Thousands of Marylanders commute to work in Washington and nTC Virginia, and when surveyors call them at home and ask if they're employed, the commuters say, "Yes." But if they work in Washington or Reston, their jobs aren't counted in the Maryland employer survey.

So one possible reason for the gap: Tens of thousands of Marylanders suddenly got hired in the healthy Northern Virginia economy last year.

But that can't bridge the entire statistical canyon, economists believe, or even most of it. Nor can other factors, such as counting soldiers, sailors and the self-employed in one survey but not the other.

The biggest factor of all, one analyst guesses, may lie in another cross-border development, one as political and civil in nature as economic.

Why might the number of employed Maryland residents have suddenly spiked last year? Look to Washington's accelerating decay, its budget crises, its control board takeover, its crime, its police, its struggling schools.

People are leaving the District. They're keeping their Washington jobs, but they're moving to Prince George's, Montgomery, Frederick, Charles counties. They're substantially boosting the roster of employed Marylanders even as the number of Maryland-based jobs grows more sluggishly.

This, at least, is Pat Arnold's hypothesis. "People are changing their residence, and Maryland is benefiting from that," said Arnold, Maryland's director of labor market analysis.

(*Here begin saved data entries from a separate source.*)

C 19.545 -10.711 3.073
Si 10.662 -10.081 3.075
Si 15.992 -10.083 3.073
Si 21.322 -10.082 3.075
C 10.662 -8.192 3.078
C 15.992 -8.194 3.075
C 21.323 -8.193 3.075
Si 7.11 -7.561 3.082
Si 12.439 -7.561 3.077
Si 17.769 -7.562 3.075
Si 23.1 -7.559 3.076
C 7.11 -5.666 3.084
C 12.438 -5.666 3.078
C 17.77 -5.667 3.076
C 23.102 -5.664 3.075
Si 5.337 -5.046 3.091
Si 10.662 -5.042 3.08
Si 15.993 -5.042 3.076
Si 21.324 -5.041 3.075
Si 26.657 -5.036 3.073
C 5.339 -3.156 3.095
C 10.66 -3.152 3.082
C 15.992 -3.153 3.077
C 21.326 -3.152 3.074
C 26.666 -3.145 3.067
Si 3.573 -2.535 3.115
Si 8.885 -2.522 3.086
Si 14.215 -2.521 3.079
Si 19.548 -2.521 3.075
Si 24.884 -2.519 3.069
C 3.557 -0.643 3.119
C 8.879 -0.627 3.086
C 14.213 -0.626 3.08
C 19.549 -0.626 3.075
C 24.898 -0.624 3.062
Si 0.038 -0.026 3.123
Si 5.342 -0.002 3.095
Si 10.66 -0.002 3.082
Si 15.992 -0.002 3.078
Si 21.326 -0.002 3.072
Si 26.679 0.001 3.052
C 5.322 1.88 3.083
C 10.657 1.887 3.081
C 15.991 1.887 3.078
C 21.324 1.887 3.072
C 26.66 1.886 3.062
Si 7.106 2.518 3.081
Si 12.437 2.518 3.079
Si 17.768 2.518 3.076
Si 23.099 2.518 3.069
Si 28.432 2.518 3.06
C 7.102 4.41 3.078
C 12.436 4.414 3.079
C 17.767 4.414 3.076
C 23.099 4.413 3.071
C 28.433 4.408 3.064
Si 5.325 5.03 3.077
Si 10.66 5.037 3.079
Si 15.991 5.037 3.078
Si 21.321 5.037 3.074
Si 26.653 5.036 3.067
C 10.66 6.926 3.078
C 15.991 6.928 3.079
C 21.322 6.926 3.076
Si 8.884 7.557 3.078
Si 14.214 7.558 3.079
Si 19.545 7.556 3.078
Si 24.876 7.555 3.074
C 8.885 9.452 3.077
C 14.215 9.455 3.079
C 19.545 9.453 3.081
Si 10.662 10.078 3.078
Si 15.992 10.076 3.081
Si 21.323 10.073 3.08
C 10.665 11.968 3.077
C 15.993 11.969 3.083
C 21.323 11.964 3.083
Si 12.441 12.601 3.077
Si 17.771 12.59 3.087
C 12.447 14.502 3.074
C 17.774 14.49 3.092
Si 16 15.103 3.091
C 16.003 17.012 3.109
Si 14.22 17.63 3.075
Si 15.104 -17.652 4.6
C 15.107 -15.759 4.597
Si 13.327 -15.122 4.602
Si 18.657 -15.12 4.615
C 13.328 -13.235 4.608
C 18.655 -13.235 4.611
Si 11.55 -12.6 4.611
Si 16.878 -12.605 4.607
C 11.551 -10.705 4.614
C 16.879 -10.71 4.61
C 22.211 -10.705 4.614
Si 7.996 -10.08 4.617
Si 13.327 -10.081 4.612
Si 18.657 -10.083 4.612
C 7.996 -8.191 4.62
C 13.327 -8.193 4.615
C 18.658 -8.194 4.614
C 23.99 -8.189 4.615
Si 9.774 -7.561 4.618
Si 15.104 -7.561 4.614
Si 20.435 -7.561 4.614
Si 25.767 -7.556 4.615
C 9.774 -5.665 4.62
C 15.104 -5.666 4.615
C 20.436 -5.666 4.614
C 25.771 -5.66 4.613
Si 7.999 -5.043 4.623
Si 13.327 -5.042 4.617
Si 18.659 -5.042 4.614
Si 23.991 -5.039 4.612
C 2.673 -3.159 4.641
C 7.998 -3.153 4.626
C 13.326 -3.153 4.618
C 18.659 -3.153 4.614
C 23.995 -3.15 4.609
C 29.328 -3.147 4.613
Si 6.226 -2.524 4.634
Si 11.549 -2.521 4.621
Si 16.881 -2.522 4.616
Si 22.215 -2.521 4.611
Si 27.548 -2.52 4.608
C 0.914 -0.642 4.641
C 6.217 -0.629 4.634
C 11.546 -0.626 4.622
C 16.881 -0.626 4.616
C 22.22 -0.626 4.608
C 27.564 -0.625 4.594
Si 7.997 -0.002 4.627
Si 13.325 -0.002 4.619
Si 18.659 -0.002 4.614
Si 23.998 -0.001 4.603
Si 29.337 0.001 4.6
C 2.667 1.88 4.622
C 7.991 1.886 4.621
C 13.324 1.887 4.618
C 18.657 1.887 4.614
C 23.991 1.887 4.606
C 29.325 1.881 4.596
Si 4.444 2.518 4.625
Si 9.771 2.519 4.62
Si 15.102 2.518 4.617
Si 20.434 2.518 4.612
Si 25.765 2.518 4.602
C 4.44 4.408 4.618
C 9.77 4.413 4.618
C 15.102 4.414 4.617
C 20.433 4.413 4.613
C 25.766 4.411 4.605
Si 7.994 5.037 4.618
Si 13.325 5.038 4.618
Si 18.656 5.037 4.615
Si 23.987 5.036 4.609
C 7.994 6.924 4.616
C 13.325 6.928 4.618
C 18.656 6.927 4.617
C 23.988 6.925 4.613
Si 6.217 7.554 4.614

Arnold can't prove his hunch. He mentioned it to me in a conversation speculating on the job gap.

Nobody can prove it. The U.S. Census Bureau is years behind present reality, and municipal planners are still adjusting their own views of how Washington's problems will play out. Most of the 1996 tax returns, which will ultimately help resolve the mystery, haven't been filed yet.

But if you check for evidence of recent, accelerating district flight, it's there. "I would say that's a correct assumption," said Donald Bobrow, owner of Century 21 AAA Realty in Clinton, Md. AAA deals with homes in D.C. and Maryland's Prince George's and Charles counties, and "certainly the impression I am getting from my agents" is that a Washington exodus is helping to drive suburban Maryland's vibrant home market, he said.

"The standard reasons we see are better schools, less crime, and they want their kids to grow up in a place where they're not worried about stray bullets," Bobrow said.

Washingtonians have been moving to Maryland for decades. Net migration into the state from the District was 138,000 between 1980 and 1994, according to the Maryland Office of Planning. And the migrants keep rising; in 1994, the most recent year for which results are available, 12,500 more people moved into Maryland from Washington than vice versa.

That was the most in at least 15 years.

In Charles County, on Washington's Southeastern flank, "There's certainly no doubt that we're getting a lot of residential growth," said planning director Steve Magoon. "We are in receipt of a lot of young families, young couples that are married and starting families."

Exactly where they're coming from, Magoon doesn't know. But, he says, "There's certainly plenty of anecdotal evidence around the state that people are moving out of urban areas, primarily because of crime issues, education issues."

State tax tills are another place that might give clues about the employment puzzle.

If Maryland really did receive an accelerated burst of District-employed Washington refugees last year, it would show up in tax receipts. D.C. employers would have sent payroll-tax checks here.

In fact, Maryland tax receipts swelled 7.5 percent from July through December, said Ann Franklin, economist for the state Board of Revenue Estimates.

"We have seen Maryland income tax withholding really take off in the last half of calendar 1996," she said. "It's on a pace more consistent with the household survey than the [employer] establishment survey."

Like other analysts, Franklin cites other reasons that could explain the job gap and the revenue bulge. And she notes that both the household and the employer job surveys are almost always subject to substantial revision.

But even if they're all wrong, Washington's difficulties proceed. And the migrants increase.